I saved this one for last because Sons of Anarchy is near and dear to my heart. Like almost all the rest on this list, this one is available to stream on Netflix. There are seven (short) seasons available to watch, and each episode of each season packs a serious punch. This show isn’t for the weak. But, if you enjoy great characters, fast-paced plot and enthralling action sequences, you might want to give it a shot.

Sons of Anarchy a modern-day Hamlet, featuring a young man struggling to understand more about his deceased father, while his mother and her new husband plot shenanigans. And that is just the tip of the iceberg in this story of a California motorcycle club. This isn’t a happy show, but it is a good one. There’s a reason it’s listed among my favorite shows of all time.

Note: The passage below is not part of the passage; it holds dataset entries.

Estimates, from a fitted model

# ML-estimated electronic dielectric constant; ML-estimated enthalpy of formation [eV/atom]
ZnFe2Se4, 10, -0.51
SnPF5, 2.5, -2.51
KBa4DyP6O13, 3.1, -2.83
Sb6Te9RuSe2, 37, -0.16
Ir0.364Mo0.546O2, 6.5, -1.52
Sr2Cd(BrO)2, 3.7, -2.43
TaNi2Sb3S8, 12, -0.53
Sr2Mg2Fe12O22, 4.8, -2.04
* AgZn2GaTe4 (space group R-3): ML-r²SCAN CBM effective mass 0.129 m_0
* ordered Mg1.5Zn0.5TaF8 (space group Cmmm): ML-r²SCAN CBM effective mass 17.5 m_0
* Ra5V3O12F (space group P63/m): ML-r2SCAN+rVV10 CBM effective mass 11.6 m_0
* KHCNO4 (space group I4_1/amd): ML-HSE06 with spin-orbit coupling where it matters CBM effective mass 4.0 m_0
* Mo2H21CSe8N7 (space group P-1): ML-r2SCAN+rVV10 CBM effective mass 5.1 m_0
* Li4Ca3Si2N6 (space group C2/c): ML-r2SCAN+rVV10 CBM effective mass 0.94 m_0
* RbBePO4 (space group Pna21): ML-r²SCAN CBM effective mass 0.52 m_0
* SrGeS2 (space group R-3m): ML-r2SCAN+rVV10 CBM effective mass 0.31 m_0
* TiW3(PO4)6 (space group P1): ML-r2SCAN+U CBM effective mass 7.4 m_0
* MgTcN2 (space group R-3m): ML-HSE06 with spin-orbit coupling where it matters, over all directions CBM effective mass 1.01 m_0
* BaLaCuSnO6 (space group Cm): ML-r2SCAN+U CBM effective mass 2.20 m_0
* BiAsS3 (space group Pna2_1), carriers: electrons: ML-HSE06 with spin-orbit coupling where it matters, over all directions CBM effective mass 0.61 m_0
* C5H9LuN2O8 (space group C222_1): ML-r2SCAN+rVV10 CBM effective mass 6.8 m_0
* andalusite-type Al2GeO5: ML-r2SCAN, without spin-orbit coupling, over all directions CBM effective mass 0.44 m_0
* Mg3BI2BrN4 (space group P-6m2): ML-r2SCAN+rVV10 CBM effective mass 0.46 m_0
* CaMnBeP2 (space group P-3m1): ML-r2SCAN+rVV10 CBM effective mass 0.67 m_0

PrZr2ZnCd3Au2 (space group Pnma) by ML-DFT-r2SCAN => free-carrier plasma frequency 2.6 eV
MgHfRhPt (space group F-43m, no. 216) by ML-DFT-r2SCAN => free-carrier plasma frequency 6.2 eV
CeCuSb (space group P63/mmc) by ML-DFT-r2SCAN => free-carrier plasma frequency 0.8 eV
SrAgIn5 (space group P4/mmm) by ML-DFT-r2SCAN => free-carrier plasma frequency 6.1 eV
Y3Ga5 (space group Pnma) by ML-DFT-r2SCAN => free-carrier plasma frequency 2.3 eV
Mg3Bi8Te4Pt6Rh2 (space group Pnma, no. 62) by ML-DFT-r2SCAN => free-carrier plasma frequency 2.4 eV
U2Cu2In (space group P4/mbm, no. 127) by ML-r2SCAN, from the Fermi surface => average Drude plasma frequency 2.0 eV
VFePt (space group Pbcm, no. 57) by ML-r2SCAN, from the Fermi surface => average Drude plasma frequency 3.4 eV
ZrFe6Mg6 (space group Immm, no. 71) by ML-DFT-r2SCAN => free-carrier plasma frequency 3.0 eV
Zn2PdIn7 (space group P-4m2, no. 115) by ML-DFT-r2SCAN => free-carrier plasma frequency 6.6 eV
MnPt3Al2 (space group P222_1, no. 17) by ML-DFT-r2SCAN => free-carrier plasma frequency 3.2 eV
Fe6B3Te3Rh19 (space group Fm-3m, no. 225) by ML-DFT-r2SCAN => free-carrier plasma frequency 2.6 eV
BaBe2InSi (space group I4mm) by ML-DFT-r2SCAN => free-carrier plasma frequency 3.9 eV
Cu3Sb2 (space group R-3m) by ML-DFT-r2SCAN => free-carrier plasma frequency 7.1 eV
MgAl7Co7Ni (space group Cm, no. 8) by ML-DFT-r2SCAN => free-carrier plasma frequency 3.3 eV
TiIr2Zn (space group P4/mmm, no. 123) by ML-DFT-r2SCAN => free-carrier plasma frequency 3.1 eV
CoNi3Si2 (space group P6_3/mcm, no. 193) by ML-DFT-r2SCAN => free-carrier plasma frequency 3.3 eV
Pd8Pt (space group I4/mmm, no. 139) by ML-DFT-r2SCAN => free-carrier plasma frequency 6.5 eV
Ni3Rh2Cu (space group Fddd, no. 70) by ML-DFT-r2SCAN => free-carrier plasma frequency 4.5 eV
Fe5NiRu6 (space group Immm, no. 71) by ML-DFT-r2SCAN => free-carrier plasma frequency 3.3 eV
Sr2CoGe3 (space group F222, no. 22) by ML-DFT-r2SCAN => free-carrier plasma frequency 1.6 eV
CaRuZn (space group Imma, no. 74) by ML-DFT-r2SCAN => free-carrier plasma frequency 4.4 eV
MgIrGe2 (space group Cmcm) by ML-DFT-r2SCAN => free-carrier plasma frequency 4.3 eV
Co11Ni15PdO52 (space group R-3m) by ML-DFT-r2SCAN => free-carrier plasma frequency 0.9 eV
ScNi2GaC (space group Cmcm, no. 63) by ML-DFT-r2SCAN => free-carrier plasma frequency 4.0 eV
Th5Pt4Cd (space group Pmmm, no. 47) by ML-DFT-r2SCAN => free-carrier plasma frequency 4.2 eV
Y3Ir2PtTi3 (space group P-62m, no. 189) by ML-DFT-r2SCAN => free-carrier plasma frequency 2.4 eV
Sr4InBi (space group Cmcm, no. 63) by ML-r2SCAN+rVV10 => free-carrier plasma frequency 1.2 eV
ScVSb (space group Pcca, no. 54) by ML-DFT-r2SCAN => free-carrier plasma frequency 2.0 eV
HfMg7Sb2 (space group I4/mmm, no. 139) by ML-DFT-r2SCAN => free-carrier plasma frequency 3.6 eV
Rb2AcZr3Sn10Au2 (space group Amm2, no. 38) by ML-DFT-r2SCAN => free-carrier plasma frequency 3.0 eV
SrMg3Au2 (space group P6/mmm, no. 191) by ML-DFT-r2SCAN => free-carrier plasma frequency 5.2 eV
## BiCu₂F₈ (I422, No. 97), pair of Cu_Bi and Bi_Cu antisite defects, charge: 0
ML-r2SCAN results
energy to exchange two nearby atoms: 1.50 eV

## Er4Rh7Sn6 (Im-3m), Sn and Rh on each other's sites, charge: 0
ML-r2SCAN results
energy to exchange two nearby atoms: 2.33 eV

## La₄Zn₇Ge₆ (C2/m, No. 12), pair of La_Zn and Zn_La antisite defects, charge: 0
ML-r2SCAN results
energy to exchange two nearby atoms: 3.20 eV

## CsKZnSn (P6/mmm), Sn and K on each other's sites, charge: 0
ML-r²SCAN+rVV10 results
energy to exchange two nearby atoms: 2.10 eV

## LaNi5 (P6/mmm), La and Ni on each other's sites, charge: 0
ML-r2SCAN results
energy to exchange two nearby atoms: 4.37 eV

## Li3NbO4 (P2/c), Li and Nb on each other's sites, charge: 0
ML-r2SCAN results
energy to exchange two nearby atoms: 1.77 eV

## RaMn₂As₂ (I4/mmm, No. 139), pair of Mn_As and As_Mn antisite defects, charge: 0
ML-r²SCAN+rVV10 results
energy to exchange two nearby atoms: 4.95 eV

## Sr₂₁Al₄₀ (P31m, No. 157), pair of Al_Sr and Sr_Al antisite defects, charge: 0
ML-r2SCAN results
energy to exchange two nearby atoms: 1.55 eV

## GaAs(P2O7)2 (Pna21), Ga and As on each other's sites, charge: 0
ML-r2SCAN results
energy to exchange two nearby atoms: 0.74 eV

## MgGa₂Si₇Ni₆ (P-3, No. 147), pair of Ni_Ga and Ga_Ni antisite defects, charge: 0
ML-r2SCAN results
energy to exchange two nearby atoms: 1.53 eV

## MoIr (P4/mmm, No. 123), pair of Ir_Mo and Mo_Ir antisite defects, charge: 0
ML-r2SCAN results
energy to exchange two nearby atoms: 1.53 eV

## YAu₂InGa (Fmm2, No. 42), pair of Y_Au and Au_Y antisite defects, charge: 0
ML-r2SCAN results
energy to exchange two nearby atoms: 2.49 eV

## Hf5CuGe3 (P63/mcm), Cu and Ge on each other's sites, charge: 0
ML-r2SCAN results
energy to exchange two nearby atoms: 1.12 eV

## Ti₅Te₄ (I4/m, No. 87), pair of Ti_Te and Te_Ti antisite defects, charge: 0
ML-r2SCAN results
energy to exchange two nearby atoms: 4.04 eV

## WRuP (P-62m, No. 189), pair of Ru_W and W_Ru antisite defects, charge: 0
ML-r2SCAN results
energy to exchange two nearby atoms: 0.51 eV

## YIr₂ (P6₃/mmc, No. 194), pair of Ir_Y and Y_Ir antisite defects, charge: 0
ML-r2SCAN results
energy to exchange two nearby atoms: 4.31 eV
At the ML-r2SCAN+rVV10 level, monoclinic C$_{14}$H$_{12}$O$_{10}$Si$_{2}$S$_{2}$ [P2$_{1}$/c] shows an effective mass (holes) of 5.7 m0. According to ML-DFT (r2SCAN), triclinic Ag$_{3}$Sc$_{3}$TeSe$_{2}$S$_{2}$O [P$\bar{1}$] has an effective mass (holes) of 0.54 m0. At the ML-DFT (r2SCAN) level, rhombohedral K$_{3}$InO$_{6}$H$_{6}$ [R$\bar{3}$c] shows an effective mass (holes) of 8.8 m0. According to ML-r2SCAN+U, triclinic Co$_{3}$Mg$_{2}$O$_{8}$ [P$\bar{1}$] has an effective mass (holes) of 4.2 m0. According to ML-r2SCAN+rVV10, InAlSnO5 [P63mc] has an effective mass (holes) of 3.4 m0. According to ML-DFT (r2SCAN), tetragonal Al$_{12}$Ca$_{3}$Na$_{2}$Te$_{4}$P$_{12}$ [I$\bar{4}$m2] has an effective mass (holes) of 0.75 m0. At the ML-DFT (r2SCAN) level, rhombohedral Y$_{2}$H$_{4}$Te [R$\bar{3}$m] shows an effective mass (holes) of 0.250 m0. According to ML-DFT (r2SCAN), trigonal BeCoKH$_{6}$ [P312] has an effective mass (holes) of 23.5 m0.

Values estimated by a neural network for materials that may not exist.

When Y3RuSb6 (P2_1/c) is calculated with ML-r2SCAN+rVV10, the Poisson ratio (ν) is 0.290.
When orthorhombic BiTi8O7 (010) on top of monoclinic CaGa4O7 (110) is calculated with ML-r2SCAN+rVV10 with HSE06 band edges (remark: this method failed a lab check), the p-type Schottky barrier is 4.08 eV.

compound & symmetry & method & estimated band gap [eV] \\
\hline
Nb2O5 & Pmma, orthorhombic & ML-r²SCAN & 2.16 \\
SnGa7 & I4/mmm, tetragonal & ML-r²SCAN & 0.00 \\
Zn2PdIrS5 & C2, monoclinic & ML-r2SCAN+rVV10 & 0.00 \\
VON & Pbca, orthorhombic & ML-r²SCAN & 0.83 \\
AgGeBO4 & I-4, tetragonal & ML-r²SCAN & 2.36 \\
Sr2VO4F & C2/c, monoclinic & ML-r²SCAN & 4.35 \\
Ca2NiMnO6 & P21/c, monoclinic & ML-r2SCAN+U & 0.20 \\
Ta3Ti & P21/m, monoclinic & ML-r²SCAN & 0.00 \\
Predictions of a model fitted to DFT (not calculations)

a-(Y₂O₃)₀.₃₇₅(Al₂O₃)₀.₃₁₂(SiO₂)₀.₂₁₄(Ta₂O₅)₀.₀₉₈ by ML-r2SCAN (remark: a learned potential made the glass) → energy of formation per atom -3.4 eV/atom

But, all seriousness aside, Sons of Anarchy also stars Charlie Hunnam as Jax Teller and that alone is reason enough to watch. You get to see plenty of this man (and I do mean plenty) in all his tattooed glory.

Fair warning though? This show is violent. SUPER. DUPER. VIOLENT.

Best Episodes: 
“NS” (season three, episode 12, season finale) “Laying Pipe” (season five, episode three) “Papa’s Goods” (season seven, episode 13)

Worst Episodes: 
“Darthy" (season five, episode 12), “Straw” (season six, episode one)

Favorite Line: 
“With this ring, I vow my love. And I promise always to cherish and protect you… And treat you as good as my leather and... ride you as much as my Harley.” — Opie in “Out.”

I’ve given you more than enough to keep you busy for the duration of this hiatus (and maybe given you some shows to consider for the looming summer hiatus as well!). Those long winter days won’t seem quite so long now! And with Netflix’s help, we will get through this.